Chapter 12: Long Day On the Water
Wait for it...
In our van, we pass by the Mendenhall Glacier on our way to Auke Bay. Existing since the ice age, the Mendenhall is receding about half a football field every year. As it melts one can see the remains of a long engulfed forest.
The morning began like any other for our breakfast host except for the complication resulting from the fact that Jeff collided with a porcupine on the way to work delaying our waffles and reindeer sausage by nearly a half hour.
Aboard RipTide we headed out, encountering more Dalls Porpoise along the way. The water went from flat to chop to swells to chop and back to flat. High clouds blanketed a warming day.

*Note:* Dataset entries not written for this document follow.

Simulation summary

When Hf substituting for C in 4H-silicon carbide (polytype 4H, h site of the C sublattice, uncharged, relaxed geometry with Hf off-center like a vacancy-adjacent interstitial) is calculated with DFT (PBEsol) (remark: from a small supercell, whose images affect the defect strongly; rough, as it relaxed to another structure than r2SCAN's; that move may be an artifact of one k-point; rough, as its distortion may be an artifact of one k-point), the interatomic distance from Hf to its 2nd nearest C among the neighbours of Hf and of its original site is 2.44 Å, the Hf–C bond-stretching force constant k (2nd closest C among the neighbours of Hf and of its original site) is 3.0 eV/Å², the interatomic distance from Hf to its 3rd nearest C among the neighbours of Hf and of its original site is 2.46 Å, the Hf–C stretching force constant for the 3rd nearest C among the neighbors of Hf and of its initial site is 2.5 eV/Å², the distance r(Hf–Si) to the 4th nearest Si (counting atoms neighbouring Hf or its site before relaxation) is 2.72 Å and the Hf–Si bond-stretching force constant (4th closest Si atom among the neighbours of Hf and of its original site) is 4.7 eV/Å².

Computed values

## EtCOOH adsorbed on hydroxylated anatase TiO2(001), with 4.7 terminal OH per nm², coverage 0.78 per nm², intact
r2SCAN+rVV10 results
remark: the real surface's reconstruction is left out
deformation energy of the surface: 1.37 eV
E<sub>def</sub>(adsorbate): 0.64 eV
interaction energy between the distorted adsorbate and distorted surface: -2.95 eV
nonlocal dispersion contribution to the adsorption energy: -0.36 eV

## clean Si(001)-(2×1), reaction NH3(g) → NH2* + H* (dissociative adsorption) at the two atoms of one dimer (bare Ge and bare Ge), 2.36 nm² cell
r2SCAN+rVV10 results
TS distance between the N and Ge atoms that become bonded: 1.95 Å
TS distance between the H and Ge atoms that become bonded: 1.73 Å
R(N-H) in the transition-state geometry, bond broken: 1.57 Å
lower bound on the magnitude of the imaginary frequency at the transition state: 1188 cm⁻¹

Simulation summary

crystal	symmetry	functional	result
K3NbO8	I-42m	r²SCAN shifted to the HSE06 gap	refractive index at 589 nm (across c) 1.69; refractive index at 589 nm (along c) 1.78
Br8NpPb2Tl	P2/m	r²SCAN+U	mean Bader basin volume (Tl) 32.9 Å³; mean Bader basin volume (Pb) 26.5 Å³; mean Bader basin volume (Np) 22.4 Å³; mean Bader basin volume (Br) 42.1 Å³
C9H19AlN2	Pmmn	r²SCAN+rVV10	mean Bader basin volume (N) 13.8 Å³; mean Bader basin volume (H) 6.8 Å³; mean Bader basin volume (Al) 4.4 Å³; mean Bader basin volume (C) 10.8 Å³
MnNiO6Y2	C2/m	r²SCAN+U	elastic constant (C11) 291 GPa; elastic constant (C12) 100 GPa; elastic constant (C13) 146 GPa; elastic constant (C22) 301 GPa; elastic constant (C23) 138 GPa; elastic constant (C33) 315 GPa
C18H22N4O8	P-1	r²SCAN+rVV10	mean Bader basin volume (C) 9.5 Å³; mean Bader basin volume (H) 4.1 Å³; mean Bader basin volume (O) 17.0 Å³; mean Bader basin volume (N) 13.2 Å³
Al4Ba2GaSi3	P-4m2	r²SCAN	mean Bader charge (Ba) 1.20 e; mean Bader charge (Ga) -1.23 e; mean Bader charge (Al) 1.24 e; mean Bader charge (Si) -2.03 e
AgCa2In3	Pmm2	r²SCAN	colour CIELAB (L*) 81; colour CIELAB (a*) 4; colour CIELAB (b*) 5; colour CIELAB (C*) 6
NbZr5	Cmmm	r²SCAN	plasma frequency 4.60 eV; rms Fermi velocity 3.45 ×10⁵ m/s; resistivity times mean free path 8.54 ×10⁻¹⁶ Ω m²; lowest plasma frequency 4.02 eV; highest plasma frequency 5.31 eV; resistivity times mean free path along best axis 6.48 ×10⁻¹⁶ Ω m²
As2Zr	Pnma	r²SCAN	colour CIELAB (L*) 76; colour CIELAB (a*) 0.00; colour CIELAB (b*) -1; colour CIELAB (C*) 1
EuLi4N2	I4_1/amd	r²SCAN	net moment 1.0 μB per atom
BaIn2IrMg	P4/mmm	r²SCAN	mean interband ε2 from 800 to 2500 nm 9.2
Ba4GaIn3	Pmm2	r²SCAN	plasma frequency 0.95 eV; rms Fermi velocity 2.08 ×10⁵ m/s; resistivity times mean free path 123 ×10⁻¹⁶ Ω m²; lowest plasma frequency 0.71 eV; highest plasma frequency 1.20 eV; resistivity times mean free path along best axis 77.4 ×10⁻¹⁶ Ω m²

Calculated properties

DFT (r2SCAN) predicts that RbH [P63/mmc, #194] (lattice parameters set to CsH values) (remark: without LO-TO splitting) has a maximum zone-center phonon frequency (no LO-TO splitting) of 686 cm^-1.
Computed values

According to DFT-PBEsol, GeMgNi (Pnma) (r2SCAN structure, axes b < a < c) has a specific Sharvin conductance, (111) plane of 0.587 ×10¹⁵ S/m².
At the DFT-PBEsol level, BaIn₂Pt (Cmcm) (r2SCAN structure, axes a < c < b) shows a specific Sharvin conductance, (001) plane of 0.374 ×10¹⁵ S/m², a specific Sharvin conductance, (100) plane of 0.360 ×10¹⁵ S/m², a specific Sharvin conductance, (010) plane of 0.329 ×10¹⁵ S/m², a specific Sharvin conductance, (110) plane of 0.353 ×10¹⁵ S/m², a specific Sharvin conductance, (101) plane of 0.355 ×10¹⁵ S/m² and a specific Sharvin conductance, (011) plane of 0.379 ×10¹⁵ S/m².
At the DFT-HSE06 level, LaMgSi₂ (I4₁/amd) (r2SCAN structure) shows a specific Sharvin conductance, (001) plane of 0.132 ×10¹⁵ S/m², a specific Sharvin conductance, (100) plane of 0.250 ×10¹⁵ S/m², a specific Sharvin conductance, (110) plane of 0.250 ×10¹⁵ S/m², a specific Sharvin conductance, (101) plane of 0.251 ×10¹⁵ S/m² and a specific Sharvin conductance, (111) plane of 0.250 ×10¹⁵ S/m².
At the LAK level, CGaTi₂ MAX phase (P6₃/mmc) (r2SCAN structure) shows a specific Sharvin conductance, (0001) plane of 0.190 ×10¹⁵ S/m², a specific Sharvin conductance, (101̄0) plane of 0.542 ×10¹⁵ S/m², a specific Sharvin conductance, (112̄0) plane of 0.519 ×10¹⁵ S/m² and a specific Sharvin conductance, (101̄1) plane of 0.536 ×10¹⁵ S/m².
At the DFT-r2SCAN level, CuMg₂ (Fddd) (with a the shortest axis and c the longest) (remark: not checked against measurements) shows a specific Sharvin conductance, (111) plane of 0.563 ×10¹⁵ S/m² and an average Sharvin conductance per unit area over all plane orientations of 0.534 ×10¹⁵ S/m².
According to DFT-PBEsol, pyrite-type rhodium diselenide (r2SCAN structure) has a specific Sharvin conductance, (001) plane of 0.592 ×10¹⁵ S/m², a specific Sharvin conductance, (110) plane of 0.611 ×10¹⁵ S/m² and a specific Sharvin conductance, (111) plane of 0.614 ×10¹⁵ S/m².
At the DFT-HSE06 level, In4PbBi3 (I4/mcm) (r2SCAN structure) (remark: without dispersion, so weakly bound layers or chains may lie too far apart) shows a specific Sharvin conductance, (001) plane of 0.176 ×10¹⁵ S/m², a specific Sharvin conductance, (100) plane of 0.378 ×10¹⁵ S/m², a specific Sharvin conductance, (110) plane of 0.357 ×10¹⁵ S/m², a specific Sharvin conductance, (101) plane of 0.337 ×10¹⁵ S/m² and a specific Sharvin conductance, (111) plane of 0.339 ×10¹⁵ S/m².
According to DFT-PBEsol, B₂CaIr₂ (Fddd) (r2SCAN structure, axes a < b < c) has a specific Sharvin conductance, (001) plane of 0.134 ×10¹⁵ S/m², a specific Sharvin conductance, (100) plane of 0.162 ×10¹⁵ S/m², a specific Sharvin conductance, (010) plane of 0.241 ×10¹⁵ S/m², a specific Sharvin conductance, (110) plane of 0.190 ×10¹⁵ S/m², a specific Sharvin conductance, (101) plane of 0.172 ×10¹⁵ S/m² and a specific Sharvin conductance, (011) plane of 0.210 ×10¹⁵ S/m².
According to DFT-r2SCAN, ZrP2 (Pnma) (r2SCAN structure, axes b < a < c) has a specific Sharvin conductance, (111) plane of 0.148 ×10¹⁵ S/m².
At the DFT-r2SCAN level, GaLi₂Pt (F4̄3m) (remark: not checked against measurements) shows a specific Sharvin conductance, (001) plane of 0.902 ×10¹⁵ S/m², a specific Sharvin conductance, (110) plane of 0.855 ×10¹⁵ S/m², a specific Sharvin conductance, (111) plane of 0.850 ×10¹⁵ S/m² and an average Sharvin conductance per unit area over all plane orientations of 0.870 ×10¹⁵ S/m².
At the r2SCAN+SOC level, YRh4B4 (P42/nmc) (r2SCAN structure) shows a specific Sharvin conductance, (001) plane of 0.411 ×10¹⁵ S/m², a specific Sharvin conductance, (100) plane of 0.549 ×10¹⁵ S/m², a specific Sharvin conductance, (110) plane of 0.519 ×10¹⁵ S/m², a specific Sharvin conductance, (101) plane of 0.545 ×10¹⁵ S/m² and a specific Sharvin conductance, (111) plane of 0.534 ×10¹⁵ S/m².
At the LAK level, Ni5Ga3 (Cmmm) (r2SCAN structure, axes c < a < b) shows a specific Sharvin conductance, (001) plane of 0.580 ×10¹⁵ S/m², a specific Sharvin conductance, (100) plane of 0.643 ×10¹⁵ S/m², a specific Sharvin conductance, (010) plane of 0.466 ×10¹⁵ S/m², a specific Sharvin conductance, (110) plane of 0.561 ×10¹⁵ S/m², a specific Sharvin conductance, (101) plane of 0.586 ×10¹⁵ S/m² and a specific Sharvin conductance, (011) plane of 0.570 ×10¹⁵ S/m².
According to LAK, RbAgF3 (I4/mcm) (r2SCAN structure) has a specific Sharvin conductance, (001) plane of 0.266 ×10¹⁵ S/m², a specific Sharvin conductance, (100) plane of 0.189 ×10¹⁵ S/m², a specific Sharvin conductance, (110) plane of 0.175 ×10¹⁵ S/m², a specific Sharvin conductance, (101) plane of 0.228 ×10¹⁵ S/m² and a specific Sharvin conductance, (111) plane of 0.214 ×10¹⁵ S/m².
At the r2SCAN+SOC level, CSi₃Y₅ (P6₃/mcm) (r2SCAN structure) shows a specific Sharvin conductance, (0001) plane of 0.384 ×10¹⁵ S/m², a specific Sharvin conductance, (101̄0) plane of 0.147 ×10¹⁵ S/m², a specific Sharvin conductance, (112̄0) plane of 0.147 ×10¹⁵ S/m² and a specific Sharvin conductance, (101̄1) plane of 0.309 ×10¹⁵ S/m².
According to DFT-r2SCAN, ZrGa2-type Al₂Ti (with the a axis shorter than b) (remark: not checked against measurements) has a specific Sharvin conductance, (001) plane of 0.328 ×10¹⁵ S/m², a specific Sharvin conductance, (100) plane of 0.474 ×10¹⁵ S/m², a specific Sharvin conductance, (010) plane of 0.402 ×10¹⁵ S/m², a specific Sharvin conductance, (110) plane of 0.460 ×10¹⁵ S/m², a specific Sharvin conductance, (101) plane of 0.423 ×10¹⁵ S/m² and a specific Sharvin conductance, (011) plane of 0.336 ×10¹⁵ S/m².
At the DFT-r2SCAN level, Au₃Rb₂ (Immm) (r2SCAN structure, axes a < b < c) shows a specific Sharvin conductance, (111) plane of 0.294 ×10¹⁵ S/m².
According to r2SCAN+SOC, LuAg2 (I4/mmm) (r2SCAN structure) has a specific Sharvin conductance, (001) plane of 0.435 ×10¹⁵ S/m², a specific Sharvin conductance, (100) plane of 0.447 ×10¹⁵ S/m², a specific Sharvin conductance, (110) plane of 0.486 ×10¹⁵ S/m², a specific Sharvin conductance, (101) plane of 0.460 ×10¹⁵ S/m² and a specific Sharvin conductance, (111) plane of 0.478 ×10¹⁵ S/m².
At the DFT-PBEsol level, BaCd₂Pt (Cmcm) (r2SCAN structure, axes a < c < b) shows a specific Sharvin conductance, (111) plane of 0.420 ×10¹⁵ S/m².
According to DFT-HSE06, Lu₂Ni₃Si₅ (Ibam) (r2SCAN structure, axes c < a < b) has a specific Sharvin conductance, (001) plane of 0.374 ×10¹⁵ S/m², a specific Sharvin conductance, (100) plane of 0.260 ×10¹⁵ S/m², a specific Sharvin conductance, (010) plane of 0.326 ×10¹⁵ S/m², a specific Sharvin conductance, (110) plane of 0.294 ×10¹⁵ S/m², a specific Sharvin conductance, (101) plane of 0.344 ×10¹⁵ S/m² and a specific Sharvin conductance, (011) plane of 0.370 ×10¹⁵ S/m².
According to LAK, B₂GeMg₂Rh₅ (P4/mbm) (r2SCAN structure) has a specific Sharvin conductance, (001) plane of 0.315 ×10¹⁵ S/m², a specific Sharvin conductance, (100) plane of 0.223 ×10¹⁵ S/m², a specific Sharvin conductance, (110) plane of 0.222 ×10¹⁵ S/m², a specific Sharvin conductance, (101) plane of 0.308 ×10¹⁵ S/m² and a specific Sharvin conductance, (111) plane of 0.303 ×10¹⁵ S/m².
At the DFT-PBEsol level, B₃Ru₂ (P6₃/mmc) (remark: not checked against measurements) shows a specific Sharvin conductance, (0001) plane of 0.353 ×10¹⁵ S/m², a specific Sharvin conductance, (101̄0) plane of 0.504 ×10¹⁵ S/m², a specific Sharvin conductance, (112̄0) plane of 0.538 ×10¹⁵ S/m², a specific Sharvin conductance, (101̄1) plane of 0.516 ×10¹⁵ S/m² and an average Sharvin conductance per unit area over all plane orientations of 0.510 ×10¹⁵ S/m².
At the DFT-HSE06 level, rocksalt lanthanum monoantimonide (Fm3̄m) (r2SCAN structure) (remark: without dispersion, so weakly bound layers or chains may lie too far apart; its Fermi surface is small, so slight doping could change this greatly) shows a specific Sharvin conductance, (001) plane of 0.0360 ×10¹⁵ S/m², a specific Sharvin conductance, (110) plane of 0.0375 ×10¹⁵ S/m² and a specific Sharvin conductance, (111) plane of 0.0381 ×10¹⁵ S/m².
At the DFT-r2SCAN level, Rh₂Si₂Y (I4/mmm) (remark: not checked against measurements) shows a specific Sharvin conductance, (001) plane of 0.586 ×10¹⁵ S/m², a specific Sharvin conductance, (100) plane of 0.423 ×10¹⁵ S/m², a specific Sharvin conductance, (110) plane of 0.412 ×10¹⁵ S/m², a specific Sharvin conductance, (101) plane of 0.446 ×10¹⁵ S/m², a specific Sharvin conductance, (111) plane of 0.435 ×10¹⁵ S/m² and an average Sharvin conductance per unit area over all plane orientations of 0.480 ×10¹⁵ S/m².
According to DFT-HSE06, Co₄Sb₁₂Sn (Im3̄) (r2SCAN structure) has a specific Sharvin conductance, (001) plane of 0.254 ×10¹⁵ S/m², a specific Sharvin conductance, (110) plane of 0.279 ×10¹⁵ S/m² and a specific Sharvin conductance, (111) plane of 0.288 ×10¹⁵ S/m².
According to DFT-PBEsol, KZrS2 (R-3m) (r2SCAN structure) (remark: the lattice has imaginary phonons at 295 K in one or more functionals) has a specific Sharvin conductance, (0001) plane of 0.121 ×10¹⁵ S/m², a specific Sharvin conductance, (101̄0) plane of 0.475 ×10¹⁵ S/m², a specific Sharvin conductance, (112̄0) plane of 0.470 ×10¹⁵ S/m² and a specific Sharvin conductance, (101̄1) plane of 0.470 ×10¹⁵ S/m².
According to DFT-r2SCAN, CaNi₂Zn₃ (P6/mmm) (r2SCAN structure) has a specific Sharvin conductance, (0001) plane of 0.725 ×10¹⁵ S/m², a specific Sharvin conductance, (101̄0) plane of 0.480 ×10¹⁵ S/m², a specific Sharvin conductance, (112̄0) plane of 0.472 ×10¹⁵ S/m² and a specific Sharvin conductance, (101̄1) plane of 0.732 ×10¹⁵ S/m².
According to DFT-r2SCAN, C14 Cr₂Ta (r2SCAN structure) has a specific Sharvin conductance, (0001) plane of 0.657 ×10¹⁵ S/m², a specific Sharvin conductance, (101̄0) plane of 0.504 ×10¹⁵ S/m², a specific Sharvin conductance, (112̄0) plane of 0.521 ×10¹⁵ S/m² and a specific Sharvin conductance, (101̄1) plane of 0.541 ×10¹⁵ S/m².
At the DFT-PBEsol level, CrB-type yttrium monosilicide (r2SCAN structure, axes c < a < b) shows a specific Sharvin conductance, (111) plane of 0.527 ×10¹⁵ S/m².
At the DFT-r2SCAN level, C54 TiGe2 (Fddd) (r2SCAN structure, axes a < b < c) shows a specific Sharvin conductance, (001) plane of 0.474 ×10¹⁵ S/m², a specific Sharvin conductance, (100) plane of 0.575 ×10¹⁵ S/m², a specific Sharvin conductance, (010) plane of 0.497 ×10¹⁵ S/m², a specific Sharvin conductance, (110) plane of 0.554 ×10¹⁵ S/m², a specific Sharvin conductance, (101) plane of 0.544 ×10¹⁵ S/m² and a specific Sharvin conductance, (011) plane of 0.527 ×10¹⁵ S/m².
According to DFT-r2SCAN, Ba₃Ge₁₆Rh₄ (I4/mmm) (r2SCAN structure) has a specific Sharvin conductance, (001) plane of 0.252 ×10¹⁵ S/m², a specific Sharvin conductance, (100) plane of 0.376 ×10¹⁵ S/m², a specific Sharvin conductance, (110) plane of 0.369 ×10¹⁵ S/m², a specific Sharvin conductance, (101) plane of 0.369 ×10¹⁵ S/m² and a specific Sharvin conductance, (111) plane of 0.366 ×10¹⁵ S/m².
At the DFT-r2SCAN level, B2 PdSc (remark: not checked against measurements) shows a specific Sharvin conductance, (001) plane of 0.844 ×10¹⁵ S/m², a specific Sharvin conductance, (110) plane of 0.960 ×10¹⁵ S/m², a specific Sharvin conductance, (111) plane of 1.02 ×10¹⁵ S/m² and an average Sharvin conductance per unit area over all plane orientations of 0.955 ×10¹⁵ S/m².
At the DFT-HSE06 level, elemental magnesium (I4/mmm) (r2SCAN structure) (remark: in the main functional it relaxed into a higher symmetry; the lattice has imaginary phonons at 295 K in one or more functionals) shows a specific Sharvin conductance, (001) plane of 0.963 ×10¹⁵ S/m², a specific Sharvin conductance, (100) plane of 0.961 ×10¹⁵ S/m², a specific Sharvin conductance, (110) plane of 0.964 ×10¹⁵ S/m², a specific Sharvin conductance, (101) plane of 0.957 ×10¹⁵ S/m² and a specific Sharvin conductance, (111) plane of 0.962 ×10¹⁵ S/m².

Imagine driving across Kansas. That was our morning. We covered lots of ground and saw nothing. Comparing yesterday to today is like comparing left to right.
Not long after noon we encountered a lone whale breeching and slapping its tail onto the water. By the time we slowed down, it had tired of both saving only two tail slaps for us to photograph. Nearby, an otter was snacking on a basket star. All of us, hungry for anything to photograph, snapped away at it. Yesterday, we would not have stopped.
Frankly, we don’t mind. Yesterday’s feast of bubble net activity was unprecedented, unexpected and unlike anything anyone on Riptide had previously experienced.
It’s a three-and-a-half hour run on flat water from Auke Bay to the Inian Pass, a narrow passageway between the Pacific and the protected waters of Alaska’s inner passage. Actually there is a North Inian Pass and a South Inian Pass. The trick is to arrive there at high tide—they call this area “the laundry” when the tides roar through.
For my Vero Beach friends, these two passes are reminiscent of the inlets from our intercoastal and the Atlantic. Watching video of boaters attempting to transit those points at the wrong time are illustrative of the stupidity of some captains.
Our detour there was due to the emptiness of the morning. It paid off. A family of orca was patrolling there. These orca appeared to be three: a mating pair and a calf. There were otters to be seen on the way there and again on the way back. I'm going to go overboard on orca pictures here as they are rare in these waters.
The reason for their interest in the area is the sea lion colony on a point on Inian Cove. Nothing says lovin’ like something from the oven—or, in this case, the point which is, on two levels, home to a few hundred seals below and lots of gulls and cormerants up top. A few inexperienced juvenile sea lions were trying to make it up the steep side, perhaps to dine on some eggs. They didn’t make it.
Other juveniles were quite interested in us. They didn’t exactly swarm us but they happily approached our stern where I stood enjoying the show they put on. I’m told not many people make it this far out from Auke Bay so the presence of RipTide and these strange but unthreatening creatures onboard was not to be resisted.
The long trip back to Auke Bay was interrupted by another otter sighting and a couple of whales offering fun but nothing out of the ordinary so our pauses were brief.
One might think a day such as this—ten hours long but with no more bubble net feeding sightings—would be disappointing. Given the majesty of yesterday, a day with multiple sightings of this rarely seen event coupled with excellent weather, nobody on this boat had a right to be down. I certainly wasn’t.
We were back nearly on time at just after 6:00 where our van waited to deliver us back to the Baranof. One thought for you if you come to Juneau (not aboard a passing cruise ship) and are looking for lodging: rather than the Baranof, check out an Airbnb instead.